* [Aim of the task]: Take the entries below and print all of them exactly, please.

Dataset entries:
Mn6SiGe3 (R3m)

Mn6SiGe3 was modelled from Mn3Ge2 (R-3m) by replacing 25% of the Ge by Si in an ordered pattern.

Structure relaxed by r2SCAN in the program VASP. Relaxed separately: PBEsol (Quantum ESPRESSO) and the machine-learned potential PET-OMat-S.

Computing times, on virtual CPUs of a shared Intel Xeon server
Method | k-points | One run
r2SCAN (VASP) | 8×8×8 | not given
PBEsol (Quantum ESPRESSO) | 8×8×8 | 4.7 min on 16 CPUs
SCAN+rVV10 (VASP) | 8×8×8 | not given
PET-OMat-S | n/a | under 1 s on 1 CPU
PBEsol+DMFT (w2dynamics) | 8×8×8 | not given
One run is the wall time to compute the 10-atom cell from scratch, at fixed geometry with those k-points, plus any analysis of its bands, orbitals and charges, which differs between methods. DMFT's k-points and times are for primitive cells, which can have fewer atoms, and one run covers its bands and all the iterations of its loop.

r2SCAN tends to overstate a metal's moments. The formation energy's elemental references include antiferromagnetic fcc Mn. The spins were started parallel, and another order may lie lower.

Method | Formation energy (eV/atom) | Spin moment per atom (μB) | Volume per atom (Å³) | Bulk modulus (GPa)
r2SCAN | −0.097 | 1.58 | 14.61 | n/a
PBEsol | −0.183 | 0.60 | 12.82 | n/a
PET-OMat-S | −0.176 | n/a | 13.53 | 114

It has no band gap in r2SCAN, and the states at the Fermi level are mainly Mn d. Dynamical mean-field theory (PBEsol+DMFT in w2dynamics; U = 6 eV and J = 0.76 eV on Mn d) describes the paramagnet at 600 K. Such results depend on U and J. The paramagnet is a bad metal, in which d electrons of Mn scatter too strongly to form quasiparticles, so it has no mass enhancement. It has unscreened d moments of up to 2.1 μB.

At 0 K, PET-OMat-S finds no imaginary vibration in a supercell of 80 atoms.

The crystal is trigonal (R3m). Its primitive cell in JSON:
{"lattice_angstrom": [[-5.1395, 0.0, 0.0], [2.5697, -4.4509, 0.0], [2.5697, 1.4836, 6.3861]], "species": ["Mn", "Mn", "Mn", "Mn", "Mn", "Mn", "Si", "Ge", "Ge", "Ge"], "fractional": [[0.7109, 0.6055, 0.3164], [0.2878, 0.3931, 0.6809], [0.7109, 0.1054, 0.3164], [0.2878, 0.8947, 0.6809], [0.2111, 0.6055, 0.3164], [0.7863, 0.3931, 0.6809], [0.2395, 0.1198, 0.3593], [0.7666, 0.8833, 0.65], [0.6632, 0.3316, 0.9948], [0.3359, 0.6679, 0.0038]]}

* [Exercise response]:
Mn6SiGe3 (R3m)

Mn6SiGe3 was modelled from Mn3Ge2 (R-3m) by replacing 25% of the Ge by Si in an ordered pattern.

Structure relaxed by r2SCAN in the program VASP. Relaxed separately: PBEsol (Quantum ESPRESSO) and the machine-learned potential PET-OMat-S.

Computing times, on virtual CPUs of a shared Intel Xeon server
Method | k-points | One run
r2SCAN (VASP) | 8×8×8 | not given
PBEsol (Quantum ESPRESSO) | 8×8×8 | 4.7 min on 16 CPUs
SCAN+rVV10 (VASP) | 8×8×8 | not given
PET-OMat-S | n/a | under 1 s on 1 CPU
PBEsol+DMFT (w2dynamics) | 8×8×8 | not given
One run is the wall time to compute the 10-atom cell from scratch, at fixed geometry with those k-points, plus any analysis of its bands, orbitals and charges, which differs between methods. DMFT's k-points and times are for primitive cells, which can have fewer atoms, and one run covers its bands and all the iterations of its loop.

r2SCAN tends to overstate a metal's moments. The formation energy's elemental references include antiferromagnetic fcc Mn. The spins were started parallel, and another order may lie lower.

Method | Formation energy (eV/atom) | Spin moment per atom (μB) | Volume per atom (Å³) | Bulk modulus (GPa)
r2SCAN | −0.097 | 1.58 | 14.61 | n/a
PBEsol | −0.183 | 0.60 | 12.82 | n/a
PET-OMat-S | −0.176 | n/a | 13.53 | 114

It has no band gap in r2SCAN, and the states at the Fermi level are mainly Mn d. Dynamical mean-field theory (PBEsol+DMFT in w2dynamics; U = 6 eV and J = 0.76 eV on Mn d) describes the paramagnet at 600 K. Such results depend on U and J. The paramagnet is a bad metal, in which d electrons of Mn scatter too strongly to form quasiparticles, so it has no mass enhancement. It has unscreened d moments of up to 2.1 μB.

At 0 K, PET-OMat-S finds no imaginary vibration in a supercell of 80 atoms.

The crystal is trigonal (R3m). Its primitive cell in JSON:
{"lattice_angstrom": [[-5.1395, 0.0, 0.0], [2.5697, -4.4509, 0.0], [2.5697, 1.4836, 6.3861]], "species": ["Mn", "Mn", "Mn", "Mn", "Mn", "Mn", "Si", "Ge", "Ge", "Ge"], "fractional": [[0.7109, 0.6055, 0.3164], [0.2878, 0.3931, 0.6809], [0.7109, 0.1054, 0.3164], [0.2878, 0.8947, 0.6809], [0.2111, 0.6055, 0.3164], [0.7863, 0.3931, 0.6809], [0.2395, 0.1198, 0.3593], [0.7666, 0.8833, 0.65], [0.6632, 0.3316, 0.9948], [0.3359, 0.6679, 0.0038]]}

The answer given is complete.